Over the years, the appraisal process seems to have become more complicated. Appraisal was meant to be an informal way for an insurance company and its insured to resolve claims. In recent years, appraisal has become a big ordeal in California. In order to properly prepare for appraisal, it’s now advisable to have counsel and an appraiser who is an expert. Selecting an umpire experienced in calculating and handling the damages is also important to the appraisal’s outcome. Essentially, appraisal is now like a mini-trial. When an appraisal award is granted, the insured may seek to have the appraisal award vacated if the insured disagrees with the award damages calculations. Appraisal has limitations. It’s good to keep in mind that appraisal is not the only way to resolve a claim without litigation. If an insurance company is amenable, there are other alternatives, one of which is mediation.

Last year I noted that the case The Doan v. State Farm Gen. Ins. Co., 195 Cal. App. 4th 1082, 1094 (2011), addressed appraisal provisions found in first-party property insurance policies. The Appellate Court reaffirmed that while appraisal provisions are mandatory, they do not apply to, or limit, an insured’s right to seek other relief on issues other than the amount of a loss. This decision clearly allows insureds to litigate matters that appraisal could not address.

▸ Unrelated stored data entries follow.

# A fitted model's guesses for real and hypothetical materials (not simulated directly)

Compound	Symmetry	Theory	Remark	Result
Zn2HfPt2Sr	P4/mmm	ML-r2SCAN meta-GGA	-	bulk resistivity at room temperature 23 μΩ-cm
rhombohedral Cd4Cu6Ge3Te7Se6	R3m	ML-HSE06 hybrid DFT	-	predicted bandgap 0.6 eV
Sn(100) on a Si-terminated 312 MAX-type Ti3SiC2(0001) substrate	-	ML-r2SCAN+rVV10	this method failed a lab check	W_sep 1.5 J/m2
orthorhombic Ni19FeO20	Pba2	ML-r2SCAN+U	-	shear modulus μ 100 GPa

In 2011, the California Appellate Court also issued the decision of Kirkwood v. California State Auto. Ass’n, 193 Cal. App. 4th 49, 58 (2011). In this decision, the Court wrote that appraisers are "to determine the amount of the damage resulting to various items submitted to their consideration." The decision made it clear that it "is certainly not their [the appraiser’s] function to resolve questions of coverage and interpret provisions of the policy." Kirkwood also made it clear that "appraisers have no power to interpret the insurance contract or the governing statutes."

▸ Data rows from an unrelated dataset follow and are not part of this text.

Machine-learning estimates for real and hypothetical materials (not calculations).

When PrYSe<sub>3</sub>O<sub>12</sub> [P-3] is calculated with ML-r2SCAN shifted to the HSE06 gap, the direct optical absorption onset E<sub>onset</sub> at 1 μm⁻¹ is 6.72 eV.
We ran ML-r2SCAN+U shifted to the HSE06 gap on La<sub>11</sub>Ni<sub>2</sub>O<sub>20</sub> [P1] and found that its direct optical absorption onset E<sub>onset</sub> at 1 μm⁻¹ is 2.04 eV.
When NaTl<sub>2</sub>F<sub>8</sub> [C2/m] is calculated with ML-r2SCAN shifted to the HSE06 gap, the direct optical absorption onset E<sub>onset</sub> at 1 μm⁻¹ is 3.15 eV.
We ran ML-r2SCAN+rVV10 shifted to the HSE06 gap on Ca3SiO2F6 [P-3m1] and found that its direct optical absorption onset E<sub>onset</sub> at 1 μm⁻¹ is 7.70 eV.
When Sn<sub>4</sub>O<sub>4</sub>S<sub>3</sub> [Amm2] is calculated with ML-r2SCAN shifted to the HSE06 gap, the direct optical absorption onset E<sub>onset</sub> at 1 μm⁻¹ is 2.04 eV.
When Ga<sub>2</sub>AlP<sub>3</sub> [I-4m2] is calculated with ML-r2SCAN+rVV10 shifted to the HSE06 gap, the direct optical absorption onset E<sub>onset</sub> at 1 μm⁻¹ is 3.00 eV.
We ran ML-r2SCAN shifted to the HSE06 gap on NiHf<sub>2</sub>S<sub>4</sub> [P-1] and found that its direct optical absorption onset E<sub>onset</sub> at 1 μm⁻¹ is 1.01 eV.
We ran ML-r2SCAN+rVV10 shifted to the HSE06 gap on Sr2Si2Se5 [P21/c] and found that its direct optical absorption onset E<sub>onset</sub> at 1 μm⁻¹ is 3.21 eV.
When K<sub>3</sub>Hg<sub>2</sub>Cl<sub>2</sub>F<sub>5</sub> [I4/mmm] is calculated with ML-r2SCAN+rVV10 shifted to the HSE06 gap, the direct optical absorption onset E<sub>onset</sub> at 1 μm⁻¹ is 4.51 eV.
When Cs<sub>2</sub>TiO<sub>2</sub>Se [Cmcm] is calculated with ML-r2SCAN shifted to the HSE06 gap, the direct optical absorption onset E<sub>onset</sub> at 1 μm⁻¹ is 3.57 eV.
When Cs<sub>5</sub>AuSn<sub>2</sub> [P6<sub>3</sub>/mmc] is calculated with ML-r2SCAN+rVV10 shifted to the HSE06 gap, the direct optical absorption onset E<sub>onset</sub> at 1 μm⁻¹ is 0.84 eV.
We ran ML-r2SCAN+rVV10 shifted to the HSE06 gap on SrPbI4 [P2/m] and found that its direct optical absorption onset E<sub>onset</sub> at 1 μm⁻¹ is 3.75 eV.
When KAgBiCl<sub>5</sub> [C2/c] is calculated with ML-r2SCAN shifted to the HSE06 gap + SOC, the direct optical absorption onset E<sub>onset</sub> at 1 μm⁻¹ is 3.01 eV.
When Na<sub>3</sub>Nd(PO<sub>4</sub>)<sub>2</sub> [C2/m] is calculated with ML-r2SCAN shifted to the HSE06 gap, the direct optical absorption onset E<sub>onset</sub> at 1 μm⁻¹ is 7.19 eV.
We ran ML-r2SCAN+rVV10 shifted to the HSE06 gap on Sn3Bi2Se6 [R-3m] and found that its direct optical absorption onset E<sub>onset</sub> at 1 μm⁻¹ is 0.69 eV.
When PbLaF<sub>5</sub> [C2/c] is calculated with ML-r2SCAN shifted to the HSE06 gap, the direct optical absorption onset E<sub>onset</sub> at 1 μm⁻¹ is 6.88 eV.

California Courts recognize that appraisal can be beneficial in limited circumstances, such as when scope of damage is not at issue, and that litigation is still important to determine a breach of a law or contract. Appraisal is no longer truly informal and it can be expensive and time consuming. Mediation may be the preferred and most efficient method of resolving a claim if the parties can work together.